Something really pisses everyone off, either Eddie dying or the fact that the spider looks so shitty. Either way, it was enough for them to now go gallivanting into the sewer, tip it over like a dumb old cow, and beat it to death with their bare hands, ripping its heart out. You know, they do say to handle things in the most mature way possible, so I'm cool with this.
|Cool, they're like kids bored in a small town and wanting to go tip cows. Awesome.|
Then we find out that Bill's wife, who had been kidnapped by IT, is now catatonic with fear. Then there's a scene where he puts her on a bike with him and rides her down a crowded street with no regard for traffic. It could have gotten them both killed and could have injured God knows how many other people, but somehow in the magically idiotic world of IT, this just wakes her up.

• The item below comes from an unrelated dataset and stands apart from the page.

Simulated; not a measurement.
{"subject": "Diffusion of Cu along the Σ9 (221)[1-10] symmetric tilt boundary of Au (fcc)", "series": ["Solutes and the host's own atoms diffusing along the Σ9 (221)[1-10] symmetric tilt boundary of Au (fcc), in which the moving element changes", "Diffusion of Cu along grain boundaries of Au (fcc), in which the boundary changes", "Diffusion of Cu along the Σ9 (221)[1-10] symmetric tilt boundary of metals, in which the host changes"], "method": "Plane-wave PAW r²SCAN, at a cutoff of 450 eV, with no spin–orbit coupling, zero-point energy, tunnelling or entropy. The periodic cell has 114 sites and one defect, 8.7 Å from its images. Its size is fixed, as are the atoms at its second boundary, 13.4 Å away. The perfect crystal's cell has 108 sites, and meshes that are about as dense. A learned potential proposed the defect's forms and the hops between them, some of several atoms at once, within about 4.5 Å of the boundary. An optimiser of ours then relaxed on r²SCAN's forces the forms that might be lowest, and the forms and saddles of the lowest routes, aiming at 0.03 eV/Å, on 5 k-points and with a Gaussian smearing of 0.25 eV. Those runs had no spin. It passed by those of the host's hops that the potential, corrected by the case's DFT results, put about 0.3 eV or more under their route's top. Further points along each relaxed hop show that it joins its ends, but no frequencies were calculated. Each energy is a single point on 28 k-points, with a search for lower electronic states, extrapolated from a smearing of 0.15 eV. There the program solves a few k-points and interpolates to the rest, and the search's trials take a coarser mesh. The other methods are such single points on r²SCAN's deciding structures, on 28 k-points, scaled to their own volume of Au: PBEsol (360 eV, lengths × 0.9893) and RPBE (360 eV, lengths × 1.0183). Lengths, charges and moments are r²SCAN's. A route is a chain of hops that carries Cu on without end, at least partly along the named direction, and its migration barrier is its highest point over that defect's lowest form. A guest and its vacancy or extra atom travel together, within about half the cell's width, so routes on which they part are left out. Each activation energy counts from the lowest state in its own cell, so where the boundary binds the mover it can have a higher one than the crystal and still carry more. An activation energy adds the cost of forming that defect from the lowest state of Cu in the same cell, with the host's atoms taken from or given to the perfect crystal.", "known_errors": "In random cases without a gap, a second search, twice as hard and on another potential, changed the easiest direction's value by 0.03 eV on average (2% of the mean value), and by over 0.1 eV in 4 of 30, and the other direction's by 0.02 eV on average (1% of the mean value), and by over 0.1 eV in 3 of 30. In tests, mostly of metals' grain boundaries, a cell of about twice the area changed the easiest direction's value by 0.14 eV on average (8% of the mean value), and by over 0.1 eV in 5 of 9, and the other direction's by 0.11 eV on average (5% of the mean value), and by over 0.1 eV in 2 of 9. One ordered boundary or interface at 0 K isn't a real one, which is more disordered and has many routes.", "lab_check": "This sort missed its lab check, of activation energies in metals. We had no value for 9 more. Most guests' measurements are of the triple product, which includes segregation, and were compared with the route's top over the guest in the perfect crystal. The median of three of our higher-energy boundaries stood for a polycrystal. Each was taken in its easiest direction, though a real polycrystal needs the harder ones too.", "clean_boundary": {"method": "r²SCAN", "crystal": "fcc", "sigma": 9, "disorientation_deg": 38.94, "energy_J_m2": 0.301, "excess_volume_A": 0.35, "work_of_separation_J_m2": 1.64, "roomiest_hole_radius_A": 2.25, "roomiest_hole_radius_in_the_bulk_A": 2.06, "repeat_in_coincidence_cells": 1, "found_by": "A search of 3,316 trials on interatomic potentials, ranked by the learned PET-MAD, varied the grains' slide, the boundary's number of atoms and its repeat, at the crystal's composition. r²SCAN relaxed the lowest candidates, and this is the lowest of those that ended soundly, or the simplest that ties with it."}, "doubts": ["Some of these results are doubtful; see the notes after them."], "in_the_perfect_crystal": [{"defect": "Cu on a site", "searched": {"PET-MAD": {"starts": 5, "forms": 1}, "r²SCAN": {"forms": 1}}, "forms": [{"form": "A", "Cu": {"neighbours_A": {"Au": [2.86, 2.86, 2.86, 2.86, 2.86, 2.86, 2.86, 2.86, 2.86, 2.86, 2.86, 2.86]}, "next_atom_beyond_those_A": 4.13, "Voronoi_volume_A3": 16.6, "from_the_nearest_Au_site_A": 0.0, "Bader_charge_e": 0.44}, "over_the_lowest_form_eV": {"r²SCAN": 0.0}}], "lowest_form_over_the_lowest_state_of_Cu_here_eV": {"r²SCAN": 0.0, "PBEsol": 0.0, "RPBE": 0.0}}, {"defect": "Cu in place of Au, with one Au vacancy", "searched": {"PET-MAD": {"starts": 20, "forms": 4, "paths": 6}, "r²SCAN": {"forms": 4, "paths": 2}}, "forms": [{"form": "A", "Cu": {"neighbours_A": {"Au": [2.84, 2.84, 2.84, 2.84, 2.84, 2.84, 2.84, 2.85, 2.88, 2.88, 2.88, 2.89]}, "next_atom_beyond_those_A": 4.13, "Voronoi_volume_A3": 16.5, "from_the_nearest_Au_site_A": 0.04, "Bader_charge_e": 0.44}, "emptiest_Au_site_before_it_was_emptied": {"neighbours_A": {"Au": [2.92, 2.92, 2.92, 2.92, 2.92, 2.92, 2.92, 2.92, 2.92, 2.92, 2.92, 2.92]}, "next_atom_beyond_those_A": 4.12, "Voronoi_volume_A3": 17.5}, "nearest_atom_to_that_site_now_A": 2.84, "Cu_to_that_A": 4.08, "over_the_lowest_form_eV": {"r²SCAN": 0.0}}, {"form": "B", "Cu": {"neighbours_A": {"Au": [2.85, 2.85, 2.85, 2.86, 2.86, 2.86, 2.86, 2.86, 2.86, 2.86, 2.87, 2.94]}, "next_atom_beyond_those_A": 4.12, "Voronoi_volume_A3": 16.6, "from_the_nearest_Au_site_A": 0.0, "Bader_charge_e": 0.44}, "emptiest_Au_site_before_it_was_emptied": {"neighbours_A": {"Au": [2.92, 2.92, 2.92, 2.92, 2.92, 2.92, 2.92, 2.92, 2.92, 2.92, 2.92, 2.92]}, "next_atom_beyond_those_A": 4.12, "Voronoi_volume_A3": 17.5}, "nearest_atom_to_that_site_now_A": 2.85, "Cu_to_that_A": 5.84, "over_the_lowest_form_eV": {"r²SCAN": 0.03}}, {"form": "C", "Cu": {"neighbours_A": {"Au": [2.81, 2.81, 2.81, 2.81, 2.84, 2.84, 2.85, 2.85, 2.85, 2.85, 2.86]}, "next_atom_beyond_those_A": 4.1, "Voronoi_volume_A3": 17.1, "from_the_nearest_Au_site_A": 0.02, "Bader_charge_e": 0.43}, "emptiest_Au_site_before_it_was_emptied": {"neighbours_A": {"Au": [2.92, 2.92, 2.92, 2.92, 2.92, 2.92, 2.92, 2.92, 2.92, 2.92, 2.92, 2.92]}, "next_atom_beyond_those_A": 4.12, "Voronoi_volume_A3": 17.5}, "nearest_atom_to_that_site_now_A": 2.79, "Cu_to_that_A": 2.93, "over_the_lowest_form_eV": {"r²SCAN": 0.08}}], "lowest_form_over_the_lowest_state_of_Cu_here_eV": {"r²SCAN": 0.42, "PBEsol": 0.6, "RPBE": 0.3}, "main_hops": [{"hop": 1, "between_forms": ["C", "C"], "atoms_that_move_A": [["Au", 2.66]], "Au_at_the_top": {"neighbours_A": {"Cu": [2.55], "Au": [2.66, 2.69, 2.76, 2.94, 2.94]}, "next_atom_beyond_those_A": 3.3, "Voronoi_volume_A3": 21.3, "Bader_charge_e": -0.07}, "top_over_its_two_ends_eV": {"r²SCAN": [0.35, 0.35]}, "top_over_the_lowest_form_eV": {"r²SCAN": 0.44}}, {"hop": 2, "between_forms": ["C", "C"], "atoms_that_move_A": [["Cu", 2.95]], "Cu_at_the_top": {"neighbours_A": {"Au": [2.55, 2.55, 2.55, 2.56, 3.09, 3.09, 3.11, 3.11]}, "next_atom_beyond_those_A": 3.8, "Voronoi_volume_A3": 20.4, "Bader_charge_e": 0.42}, "top_over_its_two_ends_eV": {"r²SCAN": [0.44, 0.44]}, "top_over_the_lowest_form_eV": {"r²SCAN": 0.52}}], "lowest_route_in_any_direction": {"hops_in_a_repeat": 4, "repeat_A": 2.91, "highest_hop": 2, "migration_barrier_eV": {"r²SCAN": 0.52, "PBEsol": 0.64, "RPBE": 0.49}}}, {"defect": "Cu as an interstitial, or on a site beside an interstitial Au atom", "not_calculated": "The learned potential put this defect's forms, and any routes that it found, over 1 eV above another's."}], "at_the_boundary": [{"defect": "Cu on a site", "searched": {"PET-MAD": {"starts": 22, "forms": 6}, "r²SCAN": {"forms": 4}}, "forms": [{"form": "A", "Cu": {"height_A": 4.02, "neighbours_A": {"Au": [2.78, 2.79, 2.83, 2.83, 2.84, 2.84, 2.86, 2.87, 2.91, 2.91, 2.99, 2.99]}, "next_atom_beyond_those_A": 4.08, "Voronoi_volume_A3": 16.7, "from_the_nearest_Au_site_A": 0.05, "Bader_charge_e": 0.44}, "over_the_lowest_form_eV": {"r²SCAN": 0.0}}, {"form": "B", "Cu": {"height_A": 3.31, "neighbours_A": {"Au": [2.77, 2.82, 2.82, 2.83, 2.87, 2.87, 2.87, 2.87, 2.9, 2.91, 2.91, 2.91]}, "next_atom_beyond_those_A": 4.06, "Voronoi_volume_A3": 16.6, "from_the_nearest_Au_site_A": 0.02, "Bader_charge_e": 0.44}, "over_the_lowest_form_eV": {"r²SCAN": 0.03}}, {"form": "C", "Cu": {"height_A": 1.41, "neighbours_A": {"Au": [2.66, 2.71, 2.79, 2.79, 2.81, 2.81, 2.85, 2.85, 2.87, 2.87]}, "next_atom_beyond_those_A": 3.79, "Voronoi_volume_A3": 17.5, "from_the_nearest_Au_site_A": 0.14, "Bader_charge_e": 0.42}, "over_the_lowest_form_eV": {"r²SCAN": 0.07}}], "lowest_form_over_the_lowest_state_of_Cu_here_eV": {"r²SCAN": 0.0, "PBEsol": 0.0, "RPBE": 0.0}}, {"defect": "Cu in place of Au, with one Au vacancy", "searched": {"PET-MAD": {"starts": 132, "forms": 113, "paths": 432}, "r²SCAN": {"forms": 36, "paths": 13, "further_tops_looked_at": 25}}, "forms": [{"form": "A", "Cu": {"height_A": 1.44, "neighbours_A": {"Au": [2.66, 2.68, 2.77, 2.78, 2.79, 2.82, 2.82, 2.84, 2.85, 2.92]}, "next_atom_beyond_those_A": 3.81, "Voronoi_volume_A3": 17.4, "from_the_nearest_Au_site_A": 0.18, "Bader_charge_e": 0.42}, "emptiest_Au_site_before_it_was_emptied":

I know a lot of people talk about how scary this movie was when they were kids. I've had multiple friends tell me how scared they are of clowns because they watched this at age 7 or some other ridiculous age. But honestly, just try and watch this shit now, when you're older. It really is just so toothless, idiotic and silly, on every single front. While the kids are good actors and Tim Curry is a lot of fun as the clown, mostly everything else is just total shit. It's really, really not scary at all, with all the scares coming off as funny when they're not just sad.
The drama is so bad it makes me want to turn the movie off. The characters, who in the book were so great, have all been turned into awful, shitty whiners and cowards. Like they didn't just not capture the spirits of the novel's characters - they actively ruined them all. The story from the book isn't done justice here, mostly because it was so large and expansive in the book that condensing it down for a movie is very hard to do.
Maybe a remake would do it more justice. Maybe if made by someone who was genuinely interested in changing up the story to adapt it better to screen, rather than just trying to stick so faithfully to the book, IT would be a better film. Maybe this is just a sad relic from a time gone by, and we can ignore it now and focus on the great source material.
But frankly, it's more fun to just straight up bash a movie and not put any thought into a review. Fuck Stephen King's IT!